Thursday February 13th, 2014   •   Posted by K. Lloyd Billingsley at 6:02am PST   •  

bridge1_squareWe recently noted that a hearing in the State Transportation and Housing Committee raised concerns about the safety of the new eastern span of the San Francisco–Oakland Bay Bridge. Now it turns out some of the witnesses knew what they were talking about.

As the San Francisco Chronicle notes, “a supposedly watertight steel chamber supporting the roadbed of the new Bay Bridge eastern span sprang hundreds of leaks during the first big storm of the rainy season.” Caltrans bosses denied that the water was already causing damage to the bridge’s backbone structure. Metallurgical expert Lisa Thomas, who also testified in the hearing, said the steel showed signs of “active corrosion.” That is not a good thing.
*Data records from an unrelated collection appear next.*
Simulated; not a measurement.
{"formula": "Cs2O", "space_group": "R-3m", "property": "point defect", "of": {"defect": "Na on Cs's site"}, "method": {"name": "r²SCAN+rVV10 supercell at one k-point, searched from several starting structures in PBEsol, corrected for its size, and set against HSE06's band edges", "program": "VASP 6.6.1, with our DFT code for the band edges and the permittivity, and pydefect 0.10.1 for the correction"}, "notes": ["Charges from +2 to −2 were calculated, in a supercell of 48 atoms whose images lie 11.5 Å apart. There, at one mean-value k-point, away from Γ, VASP relaxed 18 defect structures with PBEsol, and then, with r²SCAN+rVV10, the best at each charge that the defect held. A relaxation stops, often at its first step in the second functional, once it is predicted to gain under 4 meV more in the first or 8 meV in the second, and that gain is counted. One that runs out of steps may have up to 50 meV left. The size correction (after Kumagai and Oba) uses a static permittivity of 5.5 to 13.6 by axis.", "O₂ is taken as no richer than at 1000 K and 1 bar, and all else is at 0 K.", "An electron that might trap itself beside it wasn't sought. Only the nearest neighbours are listed, so longer bonds may be left out.", "The remaining notes are on the crystal's structure and ground state.", "The gap in r²SCAN+rVV10 is typically 20 to 30% too narrow, by our tests."], "caution": "Some of these results are doubtful; see the notes after them.", "values": {"host_band_gap_eV": 2.26, "stable_charges": [0], "transition_levels": [], "formation_energy_with_fermi_level_at_valence_band_top_eV": {"0": 0.28, "-1": 2.58}, "formation_energy_with_fermi_level_in_mid_gap_eV": 0.28, "growth_for_these_energies": {"favours_the_defect": "most", "chemical_potentials_from_elements_at_0_K_eV": {"Na": -0.37, "Cs": -0.09}, "in_equilibrium_with": ["solid CsNaO (structure by analogy)"]}}, "structure": {"cell": {"a": 4.132, "c": 19.421}, "sites": [["Cs", "6c", 0, 0, 0.2553], ["O", "3a", 0, 0, 0]], "relaxed_in": "r²SCAN+rVV10", "starting_structure": "a measured one from the Crystallography Open Database"}, "ground_state": {"method": "r²SCAN+rVV10", "program": "our DFT code", "energy_above_hull_meV_per_atom": 0, "magnetic_order": "none"}, "notes_on_the_results": {"notes": ["Aligned by the mean electrostatic potential, HSE06's valence-band top lies 0.58 eV below r²SCAN+rVV10's, and its conduction-band bottom 0.12 eV above r²SCAN+rVV10's, whose gap is 1.57 eV with the supercell's settings. Unless it is said below, a deep level stays put while those edges move, so its depth changes by that edge's shift.", "No negative state was found to be stable in the gap (though the crossing (0/−1) lies only 0.04 eV inside the conduction band).", "At a charge of 0, it has 3 O at 2.33 Å, where Cs had 3 O at 2.83 Å, and lies 0.8 Å off the site. At a charge of +1 the defect has the localised hole. 76% of its orbital is on one O. The O's bond to Na, of 2.33 Å, lengthens by 0.03 Å, and its 5 bonds to Cs, of 2.82 to 2.92 Å, change by between −0.04 and +0.20 Å.", "At a charge of +2 it or the atoms near it can rearrange, but the best such structure that was found misses being stable by 0.27 eV where it comes nearest: it has 3 O at 2.18 Å, where Cs had 3 O at 2.83 Å, and lies 0.7 Å off the site, and 2 O atoms have moved 1.3 to 1.4 Å towards the defect's site, and two O have formed a bond of 1.54 Å.", "The following capture's numbers are only for information, and aren't settled, since the energy of one of its two charges isn't. At a charge of +1 the defect can capture an electron from the conduction-band bottom, which frees 2.03 eV. The atoms then move, by 3.9 amu^½ Å in mass-weighted distance, and give 0.42 eV to phonons, so the emission peaks at 1.61 eV. Of that relaxation, 0.22 eV is the correction for the cell's size, mostly for the ions' polarisation beyond it. The motion and its forces are only those within the cell. By the forces that set off that motion, the phonons' mean energy is 26 meV, and so the Huang–Rhys factor is 16. That makes the band 0.25 eV wide at half its height in the cold, and 0.36 eV at 300 K. The two states' parabolas cross 1.5 eV up, which is the classical barrier to capture without light. Any error in HSE06's gap passes into these energies.", "A hole traps itself beside it by 0.23 eV, and in the perfect crystal by 0.23 eV, so the defect hardly binds it, and the energy and levels at a charge of +1 aren't counted.", "These numbers aren't settled, and are only for information. With the Fermi level at the valence-band top, the formation energy came out at 0.33 eV at a charge of +2 and 0.05 eV at +1. A localised carrier's energy is from an orbital of the distorted cell without it, and moves with its band edge from r²SCAN to HSE06. Counted from the valence-band top, the runs put the level (+1/0) at 0.23 eV.", "With the Fermi level at the valence-band top, the formation energy is 5.83 eV at a charge of −2. By these runs that charge is never stable, and in a larger cell the defect may not keep it."], "on_the_method": {"known_error": "This sort of defect wasn't checked systematically, but donors' levels deeper than 0.1 eV were 0.4 eV from measured ones on average, and anion vacancies' 0.6 eV; formation energies were 0.5 eV off for Schottky and Frenkel pairs, nearly all in halides, and a like calculation of neutral oxygen vacancies was 0.8 eV off."}}, "run_times": {"this_property": ["Our DFT code, r²SCAN single point, 2 runs (3 atoms): 4 s (108 k-points) and 6 s (500 k-points) on 4 vCPUs (AMD EPYC).", "Our DFT code, r²SCAN single point with band energies, 3 runs (3 atoms, 108 k-points): from 4 s (bands at 11 k-points) to 5 s (bands at 19 k-points) on 4 vCPUs (AMD EPYC), summing to 14 s.", "Our DFT code, HSE06 single point with band energies (3 atoms, 108 k-points, bands at 1 k-point): 6 s on 16 vCPUs (AMD EPYC).", "Our DFT code, r²SCAN single point with band energies (3 atoms, 196 k-points, bands at 4 k-points): 3 s on 4 vCPUs (AMD EPYC 9R45).", "Our DFT code, r²SCAN DFPT Γ-point phonons, permittivity and Born charges with their ground state (3 atoms, 196 k-points, further k-points of its own for the field's response): 29 s on 4 vCPUs (Intel Xeon Platinum 8488C).", "pydefect, finite-size charge corrections, 21 runs: 2 to 5 s each on 4 vCPUs (Intel Xeon), summing to 53 s.", "Its runs, timed or not, include those on the perfect crystal, and any on an element, but not those behind its hull of competing phases."]}}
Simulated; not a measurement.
{"formula": "KCuZrF7", "space_group": "Cmcm", "property": "refractive index and optical absorption", "method": {"name": "r²SCAN by independent particles, moved to HSE06's gap, without excitons, local fields, phonons or spin–orbit coupling", "program": "dft", "known_error": "We have no test on magnets, and in our tests on 54 other crystals with direct gaps over 1.2 eV, it missed the refractive index measured below the gap by 3% on average."}, "notes": ["The onsets share the error of HSE06's gap. In our tests on 44 magnetic insulators of 3d metals, HSE06 missed the measured gap, mostly an edge of absorption, by 0.7 eV on average, and was usually too wide.", "Coordinates of k are in the reciprocal axes of the conventional cell.", "The remaining notes are on the crystal's structure and ground state.", "r²SCAN can choose the wrong magnetic order, or give one to a crystal that really has none."], "caution": "Some of these results are doubtful; see the notes after them.", "values": {"refractive_index_at_long_wavelengths": 1.5, "electronic_permittivity": 2.25, "refractive_index_at_589_nm": 1.51, "refractive_index_at_589_nm_by_polarisation": {"along a": 1.49, "along b": 1.52, "along c": 1.51}, "birefringence_at_long_wavelengths": 0.029, "birefringence_at_589_nm": 0.033, "abbe_number": 76, "onset_of_direct_absorption_at_1_per_μm_eV": 5.04, "onset_above_band_gap_eV": 0.01, "onset_of_direct_absorption_at_10_per_μm_eV": 6.1, "direct_absorption_at_589_nm_per_μm": 0, "efficiency_of_an_ideal_solar_cell_0.5_μm_thick_by_direct_absorption_percent": 0.0}, "structure": {"cell": {"a": 8.335, "b": 12.734, "c": 10.064}, "sites": [["K", "8g", 0.2389, 0.1002, 0.25], ["Cu", "8f", 0, 0.1345, 0.5711], ["Zr", "8f", 0, 0.3656, 0.0686], ["F", "4a", 0, 0, 0], ["F", "4c", 0, 0.9204, 0.25], ["F", "8f", 0, 0.2041, 0.1098], ["F", "8f", 0, 0.2774, 0.6157], ["F", "8f", 0, 0.4747, 0.614], ["F", "8g", 0.1405, 0.3632, 0.25], ["F", "16h", 0.231, 0.3734, 0.0129]], "relaxed_in": "r²SCAN", "starting_structure": "a measured one from the Crystallography Open Database"}, "ground_state": {"method": "r²SCAN", "program": "dft", "energy_above_hull_meV_per_atom": 5, "magnetic_order": "antiferromagnetic"}, "notes_on_the_results": {"notes": ["Every transition is moved up by 3.43 eV, which makes the least direct gap 5.04 eV, as in HSE06. That is also its band gap, to within 0.02 eV.", "The transition across r²SCAN's least direct gap, at a point near k = (0.6, 0.07, 0), is weak: its Kane energy 2|p|²/m is 0.01 eV, as a mean over polarisations (0.00 along a, 0.00 along b and 0.03 along c). No transition at that point up to 3.0 eV higher has a mean Kane energy of 1 eV.", "Some polarisation reaches 1 per μm at 5.04 eV, and each has done so by 7.40 eV. But they don't all reach it at once until 7.79 eV. By axis, it is first reached at 7.39 eV along a, 5.10 eV along b and 5.04 eV along c.", "Up to 12 eV, the mean ε₂, smoothed by 0.1 eV, has 6 peaks, of which the lowest in energy and the most prominent are 1.1 at 6.2 eV, 0.53 at 8.1 eV, 0.55 at 9.6 eV and 1.3 at 11.3 eV.", "The shift exceeds the gap that it corrects, so the strength of the absorption near the edge is uncertain. Where that absorption is strong, the index is uncertain too, even at long wavelengths. In a magnet one shift for all transitions is crude, and those within an ion's own shell, which colour many such crystals, are missing.", "The remaining notes are on the crystal's structure and ground state.", "Without a U, the gap in r²SCAN of a compound with moments on an open d shell can be several times too narrow."]}, "run_times": {"this_property": ["HSE06 single point with band energies (40 atoms, 18 k-points, bands at 5 k-points, spin-polarised): 1.8 min on 32 vCPUs (AMD EPYC).", "r²SCAN single point with independent-particle optics (40 atoms, 96 k-points, 48-point k-mesh for the optics, 314 bands, k·p interpolation between the k-points, spin-polarised): 2.8 min on 16 vCPUs (AMD EPYC).", "r²SCAN single point with independent-particle optics (40 atoms, 96 k-points, 1 k-point for the optics, 76 empty bands, spin-polarised): 2.8 min on 16 vCPUs (AMD EPYC).", "Together these used 2.5 vCPU-hours."]}}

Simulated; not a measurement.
{"formula": "SiO2", "space_group": "C222_1", "property": "refractive index and optical absorption", "method": {"name": "r²SCAN by independent particles, moved to HSE06's gap, without excitons, local fields, phonons or spin–orbit coupling", "program": "dft", "known_error": "In our tests on 54 crystals with direct gaps over 1.2 eV, it missed the refractive index measured below the gap by 3% on average, while Abbe numbers were about a quarter too high, and absorption near the edge was often only half the measured."}, "notes": ["The onsets share the error of HSE06's gap. In our tests on 19 crystals other than halides to which it gave over 6 eV, HSE06 missed the measured gap, mostly an edge of absorption, by 0.65 eV on average, and was usually too narrow.", "The remaining notes are on the crystal's structure and ground state.", "The gap in r²SCAN is typically 20 to 30% too narrow, by our tests."], "caution": "The crystal's structure or ground state is in some doubt; see the notes after the results.", "values": {"refractive_index_at_long_wavelengths": 1.45, "electronic_permittivity": 2.11, "refractive_index_at_589_nm": 1.46, "birefringence_at_long_wavelengths": 0.004, "birefringence_at_589_nm": 0.004, "abbe_number": 90, "onset_of_direct_absorption_at_1_per_μm_eV": 9.2, "onset_above_band_gap_eV": 1.71, "onset_of_direct_absorption_at_10_per_μm_eV": 9.56, "direct_absorption_at_589_nm_per_μm": 0, "efficiency_of_an_ideal_solar_cell_0.5_μm_thick_by_direct_absorption_percent": 0.0}, "measured": ["Measured on SiO2 (amorphous): electronic permittivity 2.13.", "Measured on SiO2 (amorphous): electronic permittivity 2.098 (extrapolated from visible refractive index, refractive index dispersion).", "Measured on SiO2 (α-quartz, P3121): electronic permittivity 2.4.", "Measured on SiO2 (quartz, P3121): refractive index 1.542 (single crystal, at 589.3 nm, birefringent).", "Measured on SiO2 (amorphous): refractive index 1.46 (infrared).", "Measured on SiO2 (quartz, P3121): refractive index 1.553 (at 589.3 nm, 293 K).", "Measured: size of the birefringence 0.004 (α-tridymite, at 589 nm).", "Measured: size of the birefringence 0.003 (α-tridymite, at 589 nm)."], "structure": {"cell": {"a": 4.933, "b": 8.821, "c": 8.208}, "sites": [["Si", "8c", 0.0907, 0.1639, 0.4372], ["O", "4a", 0.809, 0, 0], ["O", "4b", 0, 0.1543, 0.25], ["O", "8c", 0.1608, 0.2182, 0.9514]], "relaxed_in": "r²SCAN", "starting_structure": "a calculated one from the Materials Project"}, "ground_state": {"method": "r²SCAN", "program": "dft", "energy_above_hull_meV_per_atom": 9, "magnetic_order": "none"}, "notes_on_the_results": {"notes": ["Every transition is moved up by 1.16 eV, which makes the least direct gap 7.49 eV, as in HSE06. That is also its band gap.", "The transition across r²SCAN's least direct gap, at Γ, is forbidden or nearly so: its Kane energy 2|p|²/m is under 0.01 eV. The first transition at that point whose mean Kane energy is 1 eV or more lies 1.77 eV higher.", "Direct absorption that is under 1 per μm, but can still matter in a thick piece, begins at the least direct gap of 7.49 eV.", "The polarisations' onsets lie close together: their spread, from where one reaches 1 per μm to where all do, is 0.05 eV.", "Up to 14 eV, the mean ε₂, smoothed, has a peak of 2.8 at 12.2 eV.", "The remaining notes are on the crystal's structure and ground state.", "The crystal's relaxation began in space group P2_1 with 12 atoms in the primitive cell, and ended within 0.03 Å of the higher symmetry of space group C222_1.", "The crystal lies 9 meV per atom above another structure of this formula, a measured one (COD 9005017) in space group P3_221."]}, "run_times": {"this_property": ["HSE06 single point with band energies (12 atoms, 32 k-points, bands at 1 k-point): 20 s on 16 vCPUs (Intel Xeon).", "r²SCAN single point with independent-particle optics, 2 runs (12 atoms, 108 k-points): 27 s (1 k-point for the optics, 26 empty bands) and 6.3 min (41 empty bands) on 4 vCPUs (Intel Xeon).", "Together these used 33 vCPU-minutes."]}}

Caltrans bosses said that caulking may be failing to keep water out, but the structure has sprung leaks in other places. Water may be entering through guardrail holes for lights, or through service panels. But as the Chronicle explained, Caltrans bosses “have yet to figure out all the reasons why the steel structure is leaking, and so they have not yet devised a solution.” And any solution is likely to be “high maintenance.”

Leaks are not the only problem for the bridge, which cost $6.4 billion, $5 billion more than the original estimate, and came in ten years late. In the recent hearings, several witnesses testified that Caltrans bosses compromised quality by ignoring problems with welds, bolts and rods. They also opted for a kind of steel prone to embrittlement, and that is why a number of rods cracked.

Caltrans bosses downplayed these costly problems, reassigned the whistleblowers, and even told engineers not to write things down to avoid public disclosure. Senator Mark DeSaulnier, cited “a deliberate and willful attempt to obfuscate what is happening to the public.” But he did not follow up on one whistleblower’s call for a “criminal investigation,” a perfectly reasonable request.

This week DeSaulnier conducted another informational hearing, based on this background report, about reforming Caltrans. If the senator is serious about reform, he might start with some criminal charges. Unless of course he thinks a leaky, corroding bridge is perfectly safe for Californians.